### [Directions]
Starting from the line containing "According to HSE12, W₂Co₃Cu", write out the rest of the entries exactly, through the final line, including nothing else.

[Provided data — start]

Simulation summary

Formula, Space group, System, Method, Remark, Energy of formation [eV]
TiTaNbO6, C2/m, "neutral Nb-on-Ta antisite (site 1 of 2), 36-atom cell, from the pure elements", DFT (r2SCAN), doubtful: it includes the strain energy of another functional's geometry, 0.73
tetragonal Hf2MgCaP4, "P4/mmm, No. 123", "neutral Ca self-interstitial, vs. pure elements, 32 atoms/cell", SevenNet-0 (machine-learned potential), -, 1.27
tetragonal TiNbSr2O6, "P4/mmm, No. 123", "neutral O vacancy (next to 2 Nb), vs. pure elements, 30 atoms/cell", DFT (r2SCAN), doubtful: it includes the strain energy of another functional's geometry, 6.65
Cu3Au-type Zn3Ti, -, "neutral Ti-on-Zn antisite defect, Ti-rich environment, 32 atoms per supercell", RPBE, doubtful: it includes the strain energy of another functional's geometry, 0.30
rock-salt LaSe, Fm-3m, "neutral N interstitial, 32-atom cell, La-rich", rev-vdW-DF2, doubtful: it includes the strain energy of another functional's geometry, -0.96
rhombohedral CdPbTe2, "R-3m, No. 166", "neutral Pb-on-Te antisite defect, vs. pure elements, 28 atoms/cell", MACE-MPA-0 (machine-learned potential), -, 1.26
ZrTe5, Cmcm, "neutral Zr interstitial, 36-atom cell, Te-rich", rev-vdW-DF2, -, 2.82
trigonal WSiC2, "P3m1, No. 156", "neutral W vacancy, vs. pure elements, 36 atoms/cell", DFT (PBEsol), -, 3.17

| compound | space group | functional | result |
|---|---|---|---|
| MnFe2Sn3 | Cmmm | DFT-r2SCAN | Sn 5p orbital occupancy per atom 2.9; band center ε_5p − EF of occupied Sn states -3.49 eV |
| Hg2BrF2 | P-1 | r²SCAN+rVV10 | NN Hg–F separation 2.21 Å; NN Hg–Br separation 2.54 Å |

* orthorhombic SnPbHg2S4 (Cmmm, No. 65): SevenNet-0 (machine-learned potential) (remark: doubtful: the cell and its end members may not have kept one structure) energy of mixing from Pb3SnS4 and Hg3SnS4 in the Cmmm structure 30.07 meV/atom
* AsS3Sb, atomically thin sheet: HSE06 (remark: doubtful) CBM depth below vacuum 4.8 eV
* SnGeSi4 [Imm2], -1.5% biaxial strain in the (001) plane: PBEsol lattice parameter a 3.932 Å, cell length b 3.938 Å, unit-cell parameter c 17.19 Å, theoretical density 3.789 g/cm^3, average nearest-neighbor distance 2.405 Å, minimum first-shell coordination distance d_min of Sn 2.535 Å
* NbTi3C4 [R-3m], -2% biaxial strain in the (0001) plane: GFN1-xTB (tight binding) volume per atom 9 Å^3/atom
* copper thallium sulfide Cu2TlS2 [I4/mmm]: PBEsol (remark: doubtful: it includes the strain energy of another functional's geometry) E_f -0.3 eV/atom
* PdAg2Cu3Sn2 intermetallic [Pm], [010]–[001] shear strain: +4.5%: PBE average nearest-neighbor distance 2.745 Å, minimum first-shell coordination distance d_min of Pd 2.764 Å, maximum distance from Pd to its first-shell neighbors 3.038 Å
* palladium selenide PdSe2 [Pbca]: PBEsol (remark: doubtful: it includes the strain energy of another functional's geometry) E_f -0.3 eV/atom
* MgCd2ZnS4 [P3m1], +1.6% uniaxial strain along [11-20], other dimensions held: HSE06@PBE theoretical band-gap energy 2.4 eV
* cesium lithium iodide CsLiI2 [P-3m1]: PBEsol C33 39.63 GPa, C44 10.56 GPa, Poisson's ratio (Voigt–Reuss–Hill average) 0.313, longitudinal wave speed cL in a polycrystal 2.373 km s⁻¹, shear sound speed (polycrystalline) 1.238 km s⁻¹, Debye temperature from elastic constants 121.4 K
* indium gallium zinc oxide InGaZnO4 [R3m], (0001) plane strained biaxially by +2%: PBE CBM effective mass 0.17 m₀ [measured: unstrained InGaZnO4 (R-3m): electron mass = 0.2 m_e (Seebeck coefficient against carrier density)]
* S7TeZn8 [P3m1]: HSE06@PBE theoretical band-gap energy 1.0 eV
* GeNiTiV [Pmn21]: optB88-vdW average DOS within approximately ±0.2 eV of the Fermi level 1.076 states/eV per atom
* sodium indium iodide NaInI4, atomically thin sheet: PBE0@PBE valence band maximum below the vacuum level 7.3 eV
* Ge2SSe, atomically thin sheet: PBE valence band maximum below the vacuum level 4.7 eV
* CdZnSSe [P3m1], +2% biaxial strain in the (0001) plane: PBE (remark: without LO-TO splitting) highest phonon wavenumber at q = 0 (without LO–TO splitting) 260 cm⁻¹
* moncheite (PtTe2), +3% uniaxial strain parallel to [0001]: LDA+SOC average DOS within approximately ±0.2 eV of the Fermi level 0.470 states/eV per atom, mean Fermi velocity ⟨vF⟩ 5.169 10⁵ m/s
* NaHF2 [R-3m]: PBE+D3(BJ) (remark: doubtful; without LO-TO splitting) highest phonon wavenumber at q = 0 (without LO–TO splitting) 1659 cm⁻¹ [measured: highest zone-centre phonon = 1500 cm⁻¹ (A2u, HF2 asymmetric stretch, broad band, vibrational and neutron spectroscopy)]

Calculated properties

orthorhombic Li2Hf3N4 (Immm) was studied in r2SCAN meta-GGA, where its density equals 9.24 g/cm³, its E_compound − E_competing phases equals 78 meV atom⁻¹, its E_coh equals 6.15 eV/atom and its total density of states (TDOS) at E_F equals 0.16 per eV per atom. rhombohedral Sc3Zr5Ga2C5Br (R3m) was studied in r2SCAN meta-GGA, where its ΔH_f equals -0.95 eV/atom. Within r2SCAN meta-GGA, beta-Mg2V2O7 is found to have an OH* binding free energy ΔG_OH of 2.11 eV, a ΔG(OH* → O*) of 2.17 eV and an abs(ΔG_O* − ΔG_OH* − 1.6 eV) of 0.57 eV. Within r2SCAN meta-GGA, a (201)-oriented surface of orthorhombic NaRh2Au2In7 (Cmm2) (remark: on the In side of (201), C next to Rh, O to In, Na and Rh) is found to have a r2SCAN CO2(g) dissociative chemisorption barrier of 1.05 eV, an energy barrier for CO2 dissociation from the molecularly adsorbed state (r²SCAN) of 1.63 eV, a DFT-r2SCAN transition-state energy for bond cleavage in CO2 of 1.05 eV and an E_FS(CO2 dissociation, adjacent fragments, r²SCAN) of 0.65 eV. monoclinic Ba3Si6O12N2 (Cm) was studied in r2SCAN meta-GGA, where its magnetization M equals 0.00 μ_B/atom. A Vac_O^0 center in α-CuNb2O6 (oxygen-rich environment) was studied in r2SCAN meta-GGA, where its formation energy equals 3.67 eV. orthorhombic Y3Cu5 (Cmcm) was studied in r2SCAN meta-GGA, where its shear elastic modulus equals 18 GPa and its Young's modulus of elasticity equals 50 GPa. Sr3SiO (Pnma) was studied in r2SCAN meta-GGA, where its calculated energy band gap equals 0.55 eV. In the lab, it shows an optical gap of 0.84 eV (from a Tauc plot for a direct gap, at room temperature, by diffuse reflectance, on a pressed powder). triclinic Na5Li(C2O4)3 (P-1) was studied in r2SCAN+rVV10, where its E_compound − E_competing phases equals 37 meV atom⁻¹. Within r2SCAN meta-GGA, trigonal Pm2Y2O5Se (P-3m1) is found to have a density of 6.46 g/cm³ and an E_compound − E_competing phases of 71 meV atom⁻¹. Within HSE06 hybrid DFT, rhombohedral SrPbTe2 (R-3m) is found to have a calculated E_g (direct) of 2.14 eV and a calculated band gap with SOC of 1.32 eV. Within r2SCAN meta-GGA, ScTi3N4 (Cmmm) is found to have a magnetization M of 0.00 μ_B/atom. Within r2SCAN meta-GGA, tetragonal Ni3Au2Al4 (I4/mmm) is found to have a K_0 of 161 GPa. tetragonal Sr2CoGeO6 (I4/mmm) was studied in r2SCAN+U, where its calculated energy band gap equals 0.00 eV. RhPt5Ge2 (Cm) was studied in r2SCAN meta-GGA, where its magnetization M equals 0.00 μ_B/atom. A (100)-oriented surface of monoclinic CoCu4Ge (P2_1/m) (slab: large) was studied in r2SCAN meta-GGA, where its ΔE_H* (r2SCAN) equals -0.44 eV, its ΔE_Cl* (r2SCAN) equals -1.33 eV and its difference in adsorption energies (H minus Cl) at the r²SCAN level equals 0.89 eV. hexagonal Na2TaNbTe4 (P-6m2) was studied in r2SCAN+rVV10, where its density equals 6.91 g/cm³ and its E_coh equals 4.09 eV/atom. The (0001) surface of Fe12CN2 (P312) was studied in r2SCAN meta-GGA, where its γ_surf equals 2.12 J/m2. Within r2SCAN meta-GGA, monoclinic HgBe7Te8 (C2) is found to have a ΔH_f of -0.41 eV/atom. Within r2SCAN meta-GGA, a (0001)-oriented surface of hexagonal MgW2CN2 (P6_3/mmc) is found to have a vacuum work function of 3.08 eV. hexagonal Sc2Nb2Al3 (P6/mmm) was studied in r2SCAN meta-GGA, where its density equals 4.66 g/cm³, its E_coh equals 4.97 eV/atom and its total density of states (TDOS) at E_F equals 0.545 per eV per atom. Within HSE06, as a correction to r2SCAN+rVV10, a (010)-oriented surface of monoclinic BiGaHf2Ti4O16 (P2/c) is found to have a HSE06 ionization potential of 9.09 eV and a depth of the HSE06 conduction band minimum below the vacuum level of 5.98 eV. A (11-20)-oriented surface of hexagonal BaNiCu4 (P-6m2) (spin polarisation off) was studied in r2SCAN meta-GGA, where its vacuum work function equals 3.32 eV. Within r2SCAN meta-GGA, orthorhombic Ga2GeO5 (Pnnm) is found to have a ΔH_f of -1.97 eV/atom.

First-principles data

Q: What does PBEsol+D3 give for F at the O position (FO) (site 2 of 4) in triclinic CaSbO4 [P-1, #2] (1 in 16)?
A: The total spin moment per cell is 1 μ_B and the largest local magnetic moment (spin contribution) is 0.272 μ_B.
Pt2Ni3 in I4/mmm (at the lattice parameters of Pt2Ag3) was studied in HSEsol, where its theoretical E_g equals 0.00 eV. AlCrNi2C in P4/mmm was studied in PBEsol, where its theoretical E_g equals 0.00 eV. Y2Al3Si2 in C2/m (-3.6% (100) biaxial strain) was studied in LDA, where its theoretical E_g equals 0.00 eV. Ta3B4 in Immm (+1.5% strain applied along the [001] axis) was studied in r2SCAN, where its theoretical E_g equals 0.00 eV. Within HSE06, Pb2ZnNSb in P21/m is found to have a theoretical E_g of 0.00 eV. CsRb2PO4 in I-42m was studied in HSE06, where its theoretical E_g equals 5.04 eV. Within PBEsol, SrPb2SnTe3S in Pm is found to have a theoretical E_g of 0.66 eV. Within PBE0, Cs2Sr2PAs in P4mm (-2.25% biaxial strain in the (001) plane) is found to have a theoretical E_g of 2.59 eV.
surface of dried amorphous SiO2, with exposed Si atoms under strain and 1.4 free OH per square nanometre, C atom (bonded to H, O and 2 C) of intact adsorbed AlMe2(OiPr), coverage 0.69 per nm²
functional: PBEsol ΔSCF on r2SCAN+rVV10 geometries
remark: its lab check passed, but had no case like this; one small patch, and a learned potential made the glass; the surface is metastable, as it has a lower form; at best metastable, as a reacted form is lower
C 1s core-level binding energy (CLBE, from the surface's pre-adsorption vacuum level, aligned to one measured peak): 292.73 eV

bare Ru(0001), C atom (bonded to 3 H and N; one of 6 alike) of intact adsorbed HfCp(NMe2)3, coverage 0.99 per nm²
functional: r2SCAN ΔSCF on r2SCAN+rVV10 geometries
remark: its lab check passed, but had no case like this
C 1s core-level binding energy relative to E_F (calibrated against one experimental peak): 285.61 eV

monoclinic HfO2(-111) hydroxylated to 2.3 bridged and 2.3 terminal OH groups/nm², C atom (bonded to 3 H and C; one of 4 alike) of intact adsorbed Hf(NEtMe)4, coverage 0.76 per nm²
functional: HSE06 ΔSCF on r2SCAN+rVV10 geometries
remark: its lab check passed, but had no case like this
C 1s core-level binding energy (CLBE, from the surface's pre-adsorption vacuum level, aligned to one measured peak): 289.65 eV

{"formula": "barium digermanide", "sg": "Imma, no. 74", "xc": "r2SCAN", "net spin moment [μB/atom]": 0.00}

Simulation summary

1. film of α-Bi2Ti4O11(20-1) on cubic Si(111), lattice match 3: r2SCAN+rVV10 shortest distance across 1.67 Å
2. Pbcn Mo2C(010) on P-1 HfZrO4(101) [baddeleyite (-101)]: r2SCAN+rVV10 shortest distance across 2.00 Å, interface dipole 1.27 eV
3. P63/mmc Ti3SiC2(0001) on P6322 CaTa4O11(10-12): r2SCAN+rVV10 shortest distance across 1.92 Å
4. P63/mmc PtSn(10-11) on Fm-3m CoO(100): r2SCAN+rVV10 shortest distance across 2.20 Å, interface dipole 1.09 eV
5. film of orthorhombic ZrGe2(010) on chalcopyrite CaGeN2(001): r2SCAN+rVV10 shortest distance across 2.26 Å, interface dipole 0.621 eV
6. film of fcc Au(111) on monoclinic YNbO4(010): r2SCAN+rVV10 shortest distance across 2.56 Å, interface dipole 0.569 eV
7. film of cubic ScPt3(100) on anti-Ruddlesden-Popper Ca4P2O(001): r2SCAN+rVV10 shortest distance across 2.50 Å, interface dipole 2.89 eV
8. P63/mmc Pt2B(10-10) on I-42d AgInS2(103): r2SCAN+rVV10 shortest distance across 1.83 Å, interface dipole -0.329 eV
Computed values

monoclinic Be4HgSe5 [Cc] by r2SCAN+rVV10 => net spin moment 0.00 μB/atom
MnZr3N5 [Cm] by DFT-r2SCAN => heat of formation -1.49 eV per atom
monoclinic TiGeNbTe4 [P2_1/c] by r2SCAN+rVV10 => calculated band gap E_g 0.12 eV
monoclinic Gd2SiO5 [P2_1/c] by a test of r2SCAN's magnetic order (no splitting calculated) (remark: not an altermagnet, but too close in energy to one to be ranked) => mean altermagnetic spin-splitting energy calculated with the HSE06 hybrid functional 0.000 eV
orthorhombic Ta2ZrO6 [Pbcn] by DFT-HSE06 => volume per atom 11.9 Å³ per atom
monoclinic MgBaO2 [C2/c], nonmagnetic calculation by DFT-r2SCAN => heat of formation -2.72 eV per atom
monoclinic CdCuO2 [P2/c] by DFT-HSE06 => heat of formation -0.84 eV per atom
monoclinic Au3MoP2 [Pm] by PET-MAD, harmonic, on a structure that the potential relaxed and DFT didn't => wavenumber of the lowest-lying q = 0 optical phonon computed with an ML potential (negative for an unstable mode) 7 cm-1, ML-potential frequency of the top Gamma-point phonon excluding the LO shift 499 cm-1, lowest phonon frequency at cell-doubling wavevectors from a machine-learning potential (negative if imaginary) 3 cm-1, wavenumber of the largest imaginary mode from a machine-learned force field (written as negative, 0 if absent) 0 cm-1, MLIP maximum phonon frequency 503 cm-1, average phonon frequency from a machine-learning interatomic potential 181 cm-1
orthorhombic FeLa2Ge4 [Amm2] by DFT-PBEsol => density ρ 6.98 g/cc, density of states at the Fermi energy 0.58 per eV per atom
orthorhombic Ni3Ca4LiN4 [Pccm], double counting: fixed, bands: r2scan, kelvin: 600 by r2SCAN+DMFT at 600 K with a fixed double counting => DMFT magnetic-ion character of the band-edge states (lesser of the two edge values, 0 if there is no gap or a broad band defines it) 0.00 %
tetragonal CeSiC2(3 1 0) surface [I-42d] by DFT-r2SCAN => surface energy per unit area 1.36 J m-2
monoclinic Ge3Se4 [Pm] by r2SCAN+rVV10 => volume per atom 24.8 Å³ per atom
rhombohedral Cs4LiMgFe2C12N12 [R-3m] by DFT-r2SCAN (remark: the magnetic order is undecided) => net spin moment 0.03 μB/atom
cubic Mn2VTi3C [F-43m] by DFT-r2SCAN => net spin moment 0.38 μB/atom
trigonal IrCo2O6 [P-31m] by r2SCAN+rVV10 => density ρ 7.32 g/cc, formation energy ΔE_cp relative to the most competing phases 222 meV per atom, crystal binding energy relative to isolated atoms 4.79 eV per atom
orthorhombic IrBa2O5 [Pnma] by DFT-r2SCAN => volume per atom 15.1 Å³ per atom
hexagonal GaBe2La2Ge [P6_3mc] by DFT-r2SCAN => G 53 GPa, Young's modulus (Y) 129 GPa
YB3O6 [I-42d] by DFT-HSE06 => calculated minimum direct band gap 7.55 eV
orthorhombic Be7Zn7Se10S4 [Fdd2] by DFT-HSE06 => calculated band gap E_g 3.62 eV
orthorhombic Rh3Ho2Ge5(0 2 1) surface [Ibam] by DFT-r2SCAN => workfunction 4.27 eV
Cr2ReO6 [P42/mnm] by DFT-r2SCAN => G 122 GPa, Young's modulus (Y) 313 GPa
monoclinic PdMn4Nb5 [C2/m] by DFT-PBEsol => volume per atom 14.5 Å³ per atom
monoclinic Zn4CdTe5 [P2_1] by DFT-r2SCAN => bulk elastic modulus 47 GPa
trigonal Mn3Cr2H5 [P-3m1] by DFT-r2SCAN => net spin moment 0.00 μB/atom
According to r2SCAN, Cu substituting for Ni at the Σ9 (221)[1-10] symmetric tilt grain boundary in CsCl-type NiAl (substituting on the most open Ni site, one solute atom per 0.74 nm²) (remark: not checked against measurements) has a ΔE_seg from a substitutional site in bulk NiAl (negative = attractive) of -0.14 eV.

First-principles data

HSE12 predicts that the (100) surface of TiAgAl₂ [I4̄m2, No. 119] (7.8 Å thick film) has a density of states within about 0.2 eV of the Fermi level of 0.535 states/eV per atom.
optB88-vdW gives the (110) surface of PtGe₂ (platinum digermanide) [Fm3̄m, No. 225] (10.6 Å thick film) a density of states within about 0.2 eV of the Fermi level of 0.445 states/eV per atom.
PBEsol predicts that the (101̄0) surface of AuNiBi₂ [P3̄m1, No. 164] (11.3 Å thick film) has a density of states within about 0.2 eV of the Fermi level of 0.494 states/eV per atom.
TM gives the (110) surface of Sn2SiGe2 [C2/m] (9.7 Å film) (remark: doubtful) a density of states within about 0.2 eV of the Fermi level of 0.473 states/eV per atom.
HSE06 gives Heusler Ni₂CuSb a density of states within about 0.2 eV of the Fermi level of 0.333 states/eV per atom and a mean Fermi velocity of 9.493 10⁵ m/s.
PBEsol predicts that the (101) surface of Ba₂CaCu₂ZnO₆ [P4/mmm, No. 123] (3.7 Å thick film) has a density of states within about 0.2 eV of the Fermi level of 0.504 states/eV per atom.
HSE06 predicts that a (10-10) film of Pd6Sn2Si (about 12 Å thick (on the ordered crystal's own axes), with Ag for the outermost Pd) has a density of states within about 0.2 eV of the Fermi level of 0.232 states/eV per atom.
r²SCAN+rVV10 predicts that the (110) surface of TiNi₄Al₅ [P4/mmm, No. 123] (6.0 Å thick film) has a density of states within about 0.2 eV of the Fermi level of 0.633 states/eV per atom.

LaRh4O8 (R-3m, #166)
functional: r²SCAN
V/N: 14 Å3/atom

Computed values

According to HSE06, BaCa₃O₄ (space group Cmmm, #65) (at 3 gigapascals) has a cell volume per atom of 15.3 Å³/atom.
At the LDA level, InSbS3 (space group P3m1) shows a cell volume per atom of 22.5 Å³/atom.
According to r²SCAN, Pr₂ZnSi (space group P4/mmm, #123) has a cell volume per atom of 24.4 Å³/atom.
According to WC, CuAu-ordered Ga₂PAs ((001)-plane biaxial strain: +2%) has a cell volume per atom of 22.2 Å³/atom.
At the LDA level, NiAgCu₂ (space group P2/m, #10) ((100)-plane biaxial strain: +1%) shows a cell volume per atom of 12.1 Å³/atom.
According to r2SCAN+SOC, Nb₄Ta₃Mo₂ (space group P3̄m1, #164) (at 2 gigapascals) has a cell volume per atom of 17.2 Å³/atom.
According to r²SCAN, Ti₂SiN (space group R3̄m, #166) has a cell volume per atom of 12.5 Å³/atom.
According to HSE12, W₂Co₃Cu (space group R3̄m, #166) has a cell volume per atom of 12.7 Å³/atom.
Calculated properties

Compound; Symmetry; Theory; Bulk modulus B [GPa]
Mo2 S1 Se1 Te4 W1; Cm; rVV10; 40
Al2 Mo1 Ru3; P4/mmm; HSE12s; 254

[Provided data — finish]

### [Output for this task]
According to HSE12, W₂Co₃Cu (space group R3̄m, #166) has a cell volume per atom of 12.7 Å³/atom.
Calculated properties

Compound; Symmetry; Theory; Bulk modulus B [GPa]
Mo2 S1 Se1 Te4 W1; Cm; rVV10; 40
Al2 Mo1 Ru3; P4/mmm; HSE12s; 254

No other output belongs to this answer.